Given a field $k$, it is well known that the global differentials $\Omega_{\mathbb{P}_k^1/k}$ of the projective line $\mathbb{P}_{k}^1$ are $\mathcal{O}(-2)$. This is usually proved by observing that the differential to one coordinate has a 2-pole on the other standard affine open.
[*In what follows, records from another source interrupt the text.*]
Al 4.353 6.281 11.776
Al 7.112 6.282 11.776
Ni 5.731 1.864 11.882
F 1.445 0.107 13.07
Al 1.436 3.614 13.073
Al 4.318 3.666 13.073
Al 7.146 3.665 13.073
Ni 3.118 7.761 13.072
Ni 8.346 7.767 13.072
Ni 5.731 8.057 13.072
Ni 5.731 1.865 14.266
Ni 2.96 1.962 14.301
Ni 8.503 1.959 14.301
Al 1.436 6.283 14.338
Al 4.353 6.282 14.37
Al 7.112 6.283 14.37
Al 4.313 9.042 14.915
Al 7.15 9.043 14.916
Al 1.435 0.039 15.004
Ni 2.881 4.487 15.131
Ni 5.732 4.455 15.105
Ni 8.582 4.486 15.13
Al 1.435 2.711 15.997
Al 4.323 2.717 16.046
Al 7.139 2.716 16.045
Ni 0.011 7.289 15.987
Ni 2.861 7.289 15.986
Ni 5.732 7.277 16.075
Ni 2.889 0.877 16.808
Ni 5.731 0.856 16.827
Ni 8.573 0.878 16.81
Al 1.435 5.44 16.936
Al 4.296 5.437 16.953
Al 7.166 5.437 16.953
Ni 0.008 3.616 17.821
Ni 2.861 3.616 17.821
Ni 5.731 3.626 17.84
Al 1.435 8.156 17.799
Al 4.286 8.151 17.813
Al 7.175 8.15 17.814
Al 1.435 1.778 18.662
Al 4.299 1.781 18.679
Al 7.161 1.781 18.679
Ni 0.013 6.357 18.765
Ni 2.856 6.357 18.765
Ni 5.73 6.357 18.767
Al 1.434 4.527 19.623
Al 4.293 4.53 19.628
Al 7.166 4.53 19.628
Ni 0.007 9.048 19.61
Ni 2.861 9.047 19.61
Ni 5.729 9.044 19.61
Ni 0.005 2.693 20.471
Ni 2.862 2.693 20.471
Ni 5.729 2.696 20.475
Al 1.433 7.266 20.565
Al 4.295 7.265 20.562
Al 7.164 7.264 20.562
Al 1.433 0.888 21.409
Al 4.296 0.887 21.407
Al 7.161 0.887 21.407
Ni 0.005 5.44 21.434
Ni 2.862 5.44 21.434
Ni 5.728 5.443 21.428
Al 1.433 3.618 22.298
Al 4.296 3.62 22.297
Al 7.161 3.62 22.297
Ni 0 8.173 22.412
Ni 2.865 8.172 22.411
Ni 5.728 8.173 22.41
Ni 0 1.767 23.176
Ni 2.864 1.767 23.176
Ni 5.728 1.768 23.172
Al 1.432 6.341 23.238
Al 4.296 6.341 23.235
Al 7.16 6.34 23.235
Ni 0 4.57 24.138
Ni 2.864 4.57 24.138
Ni 5.727 4.572 24.138

A periodic cell (Al84FNi84), relaxed in r2SCAN with the first 24 atoms held:
169
Lattice="8.5913 0 0 0 9.056 0 0 0 26.1439" pbc="T T T"
Ni 0 1.01 0
Ni 2.864 1.01 0
Ni 5.728 1.01 0
Al 1.432 5.395 0
Al 4.296 5.395 0
Al 7.159 5.395 0
Ni 0 7.196 1.179
Ni 2.864 7.196 1.179
Ni 5.728 7.196 1.179
Al 1.432 2.71 1.275
Al 4.296 2.71 1.275
Al 7.159 2.71 1.275
Al 1.432 0.002 1.853
Al 4.296 0.002 1.853
Al 7.159 0.002 1.853
Al 1.432 0.002 24.291
Al 4.296 0.002 24.291
Al 7.159 0.002 24.291
Al 1.432 2.71 24.869
Al 4.296 2.71 24.869
Al 7.159 2.71 24.869
Ni 0 7.196 24.965
Ni 2.864 7.196 24.965
Ni 5.728 7.196 24.965
Ni 0 4.571 1.995
Ni 2.864 4.571 1.996
Ni 5.727 4.571 1.996
Al 1.433 6.334 2.903
Al 4.295 6.334 2.903
Al 7.16 6.334 2.903
Ni 0 1.766 2.952
Ni 2.864 1.767 2.952
Ni 5.727 1.766 2.953
Ni 0.001 8.164 3.724
Ni 2.865 8.166 3.725
Ni 5.728 8.164 3.724
Al 1.432 3.62 3.83
Al 4.297 3.62 3.83
Al 7.16 3.619 3.83
Al 1.433 0.884 4.705
Al 4.295 0.883 4.705
Al 7.16 0.883 4.705
Ni 0.002 5.429 4.711
Ni 2.865 5.427 4.716
Ni 5.728 5.43 4.711
Ni 0.002 2.686 5.636
Ni 2.865 2.692 5.636
Ni 5.728 2.686 5.636
Al 7.161 7.249 5.564
Al 1.435 7.251 5.564
Al 4.295 7.251 5.564
Al 1.429 4.506 6.513
Al 4.301 4.506 6.513
Al 7.161 4.501 6.504
Ni 0.001 9.042 6.48
Ni 2.865 9.043 6.483
Ni 5.73 9.042 6.48
Al 1.434 1.776 7.423
Al 4.297 1.776 7.423
Al 7.161 1.78 7.429
Ni 0.006 6.339 7.362
Ni 2.865 6.327 7.366
Ni 5.724 6.339 7.362
Ni 0.011 3.571 8.326
Ni 2.865 3.589 8.313
Ni 5.72 3.572 8.326
Al 1.432 8.149 8.271
Al 4.301 8.149 8.272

This uses that we know the line bundles over the projective line well.
So now I want to do this without refering to the twist, just by looking at the affines and glueing.
Starting with $Proj(k[x_0,x_1])=D(x_0)\cup D(x_1)$. Now $D(x_0)=Spec (k[x_0,x_1]_{x_0})_0$, i.e. the spectrum of homogenous elements of the form $P/x_0^{deg P}$, where $P\in k[x_0,x_1]$ We write this as $k[x_1/x_0]$ and get differentials $k[x_1/x_0]d(x_1/x_0)$. For notation we write $S=x_1/x_0$, so this should give us $$\Omega_{\mathbb{P}_k^1/k}(D(x_0))=K[S]dS$$ An analog calculation yiedls $$\Omega_{\mathbb{P}_k^1/k}(D(x_1))=K[T]dT$$
Now on the overlap $D(x_0)\cap D(x_1)=D(x_0x_1)$ we have $ST=1$ and $dS=-dT/T^2$ Since the differentials have to agree on the overlap we get as a condition $$P(S)dS=Q(T)dT=-\frac{P(1/T)}{T^2} dT$$ where $P$ and $Q$ are polynomials. I.e. we have on the standard open affine the data of differentials $P(S)dS$ (or $Q(T)dT$) and they have to agree on the overlap. But this seems to me like $Q$ and $P$ both have to be zero, which I know is false.
Where did I go wrong?
So you are trying to find global sections of the canonical bundle on P1. Shouldn't this be zero? I.e. Cech cohomology.